Please give back, word for word, only the lines starting at the one containing "In TaSe2, every" and ending at the one containing "VSe2 (R3m), spin-polarized, relaxed" within the material below.

* [Data for this task]
________________________

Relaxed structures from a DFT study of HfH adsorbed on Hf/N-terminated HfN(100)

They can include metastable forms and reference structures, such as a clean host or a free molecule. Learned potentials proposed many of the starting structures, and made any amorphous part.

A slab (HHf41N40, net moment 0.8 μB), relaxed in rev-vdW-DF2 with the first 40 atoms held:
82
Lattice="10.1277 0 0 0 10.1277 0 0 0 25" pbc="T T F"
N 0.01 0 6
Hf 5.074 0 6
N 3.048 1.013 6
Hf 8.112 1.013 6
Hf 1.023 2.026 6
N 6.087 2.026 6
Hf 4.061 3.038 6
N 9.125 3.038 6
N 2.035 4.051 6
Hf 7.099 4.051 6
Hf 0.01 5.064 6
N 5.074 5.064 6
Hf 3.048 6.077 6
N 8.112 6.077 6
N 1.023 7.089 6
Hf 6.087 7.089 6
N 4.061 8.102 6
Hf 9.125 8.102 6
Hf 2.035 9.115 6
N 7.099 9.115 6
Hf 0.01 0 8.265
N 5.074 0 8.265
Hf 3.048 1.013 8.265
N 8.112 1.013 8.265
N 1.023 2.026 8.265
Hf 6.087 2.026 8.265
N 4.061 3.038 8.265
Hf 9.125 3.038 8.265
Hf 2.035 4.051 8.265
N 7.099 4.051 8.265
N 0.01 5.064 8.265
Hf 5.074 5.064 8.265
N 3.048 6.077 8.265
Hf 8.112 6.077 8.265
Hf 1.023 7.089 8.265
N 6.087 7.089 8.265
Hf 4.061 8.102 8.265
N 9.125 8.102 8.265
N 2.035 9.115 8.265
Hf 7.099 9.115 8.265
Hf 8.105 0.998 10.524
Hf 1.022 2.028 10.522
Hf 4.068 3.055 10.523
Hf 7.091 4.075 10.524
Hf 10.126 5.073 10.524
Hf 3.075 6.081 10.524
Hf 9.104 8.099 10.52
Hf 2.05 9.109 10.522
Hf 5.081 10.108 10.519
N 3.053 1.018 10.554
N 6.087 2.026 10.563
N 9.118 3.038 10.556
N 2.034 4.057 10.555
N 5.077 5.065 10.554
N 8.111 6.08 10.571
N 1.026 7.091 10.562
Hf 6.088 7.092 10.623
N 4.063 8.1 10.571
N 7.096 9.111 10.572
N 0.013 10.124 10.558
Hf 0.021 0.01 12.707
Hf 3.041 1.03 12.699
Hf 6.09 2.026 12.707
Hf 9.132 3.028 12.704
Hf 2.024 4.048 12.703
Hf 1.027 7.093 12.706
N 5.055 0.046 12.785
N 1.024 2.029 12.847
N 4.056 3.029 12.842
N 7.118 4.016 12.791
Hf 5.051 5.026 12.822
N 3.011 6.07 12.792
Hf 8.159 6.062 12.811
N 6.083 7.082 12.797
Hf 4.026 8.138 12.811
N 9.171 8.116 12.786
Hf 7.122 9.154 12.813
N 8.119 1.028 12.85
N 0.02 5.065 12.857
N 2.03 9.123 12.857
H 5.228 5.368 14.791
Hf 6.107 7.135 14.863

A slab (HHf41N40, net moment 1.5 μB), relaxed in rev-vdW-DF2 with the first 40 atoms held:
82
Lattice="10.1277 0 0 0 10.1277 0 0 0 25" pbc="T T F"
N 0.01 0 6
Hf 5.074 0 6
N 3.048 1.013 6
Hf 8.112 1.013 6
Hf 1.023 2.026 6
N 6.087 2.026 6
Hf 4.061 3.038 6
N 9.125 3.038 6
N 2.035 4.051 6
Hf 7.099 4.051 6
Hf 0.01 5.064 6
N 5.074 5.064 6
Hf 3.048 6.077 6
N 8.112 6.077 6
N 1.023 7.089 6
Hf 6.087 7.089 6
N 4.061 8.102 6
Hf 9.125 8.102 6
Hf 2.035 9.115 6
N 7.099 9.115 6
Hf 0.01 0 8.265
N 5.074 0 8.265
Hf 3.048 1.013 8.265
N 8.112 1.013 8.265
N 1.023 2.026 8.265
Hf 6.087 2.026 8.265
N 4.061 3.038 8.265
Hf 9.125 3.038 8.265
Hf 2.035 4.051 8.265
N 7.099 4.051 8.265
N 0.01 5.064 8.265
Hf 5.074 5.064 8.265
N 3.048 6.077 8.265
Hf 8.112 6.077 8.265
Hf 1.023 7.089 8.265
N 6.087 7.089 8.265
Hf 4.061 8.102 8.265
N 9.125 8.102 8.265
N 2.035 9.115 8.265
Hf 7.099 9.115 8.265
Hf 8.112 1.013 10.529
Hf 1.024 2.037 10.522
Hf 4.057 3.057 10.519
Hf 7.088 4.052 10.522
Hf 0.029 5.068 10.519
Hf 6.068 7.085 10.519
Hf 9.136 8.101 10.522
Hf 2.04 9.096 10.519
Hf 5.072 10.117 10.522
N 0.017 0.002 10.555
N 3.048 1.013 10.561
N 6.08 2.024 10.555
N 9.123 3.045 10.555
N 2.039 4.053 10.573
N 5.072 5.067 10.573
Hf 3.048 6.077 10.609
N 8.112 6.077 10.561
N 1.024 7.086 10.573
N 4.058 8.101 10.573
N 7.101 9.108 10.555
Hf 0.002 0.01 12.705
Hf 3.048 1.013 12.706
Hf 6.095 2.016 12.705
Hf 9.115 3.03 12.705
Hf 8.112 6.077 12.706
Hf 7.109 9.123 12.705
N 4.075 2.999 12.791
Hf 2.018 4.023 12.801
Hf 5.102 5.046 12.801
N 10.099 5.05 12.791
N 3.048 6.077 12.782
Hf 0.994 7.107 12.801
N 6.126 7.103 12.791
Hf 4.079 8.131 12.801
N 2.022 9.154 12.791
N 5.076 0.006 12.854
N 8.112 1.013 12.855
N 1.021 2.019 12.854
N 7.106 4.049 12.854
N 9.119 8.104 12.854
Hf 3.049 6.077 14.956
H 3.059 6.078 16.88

________________________

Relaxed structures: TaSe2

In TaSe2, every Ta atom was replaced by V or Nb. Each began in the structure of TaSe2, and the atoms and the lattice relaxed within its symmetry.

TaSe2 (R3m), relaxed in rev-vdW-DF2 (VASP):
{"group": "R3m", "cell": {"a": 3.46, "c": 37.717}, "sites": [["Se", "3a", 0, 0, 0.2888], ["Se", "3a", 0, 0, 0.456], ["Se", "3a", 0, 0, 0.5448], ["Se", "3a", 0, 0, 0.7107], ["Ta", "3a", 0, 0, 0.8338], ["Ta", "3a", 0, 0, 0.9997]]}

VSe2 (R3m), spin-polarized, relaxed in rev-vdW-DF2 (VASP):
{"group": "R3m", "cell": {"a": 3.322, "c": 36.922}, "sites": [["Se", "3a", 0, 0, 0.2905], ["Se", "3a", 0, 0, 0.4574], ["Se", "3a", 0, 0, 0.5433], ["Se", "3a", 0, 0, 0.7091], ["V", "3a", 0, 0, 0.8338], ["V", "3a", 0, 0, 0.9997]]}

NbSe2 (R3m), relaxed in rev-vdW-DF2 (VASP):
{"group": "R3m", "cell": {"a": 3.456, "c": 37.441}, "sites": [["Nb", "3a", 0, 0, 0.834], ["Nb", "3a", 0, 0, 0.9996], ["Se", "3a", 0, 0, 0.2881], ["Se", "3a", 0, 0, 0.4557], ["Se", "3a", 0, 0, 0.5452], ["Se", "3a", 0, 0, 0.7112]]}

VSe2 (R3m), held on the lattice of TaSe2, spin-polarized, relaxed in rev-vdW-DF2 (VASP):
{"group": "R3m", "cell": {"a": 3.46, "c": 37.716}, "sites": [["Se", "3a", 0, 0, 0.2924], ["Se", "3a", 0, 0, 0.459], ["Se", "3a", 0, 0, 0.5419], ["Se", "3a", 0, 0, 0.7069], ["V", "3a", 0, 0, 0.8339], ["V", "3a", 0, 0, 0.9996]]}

________________________

* [Answer to the problem]
In TaSe2, every Ta atom was replaced by V or Nb. Each began in the structure of TaSe2, and the atoms and the lattice relaxed within its symmetry.

TaSe2 (R3m), relaxed in rev-vdW-DF2 (VASP):
{"group": "R3m", "cell": {"a": 3.46, "c": 37.717}, "sites": [["Se", "3a", 0, 0, 0.2888], ["Se", "3a", 0, 0, 0.456], ["Se", "3a", 0, 0, 0.5448], ["Se", "3a", 0, 0, 0.7107], ["Ta", "3a", 0, 0, 0.8338], ["Ta", "3a", 0, 0, 0.9997]]}

VSe2 (R3m), spin-polarized, relaxed in rev-vdW-DF2 (VASP):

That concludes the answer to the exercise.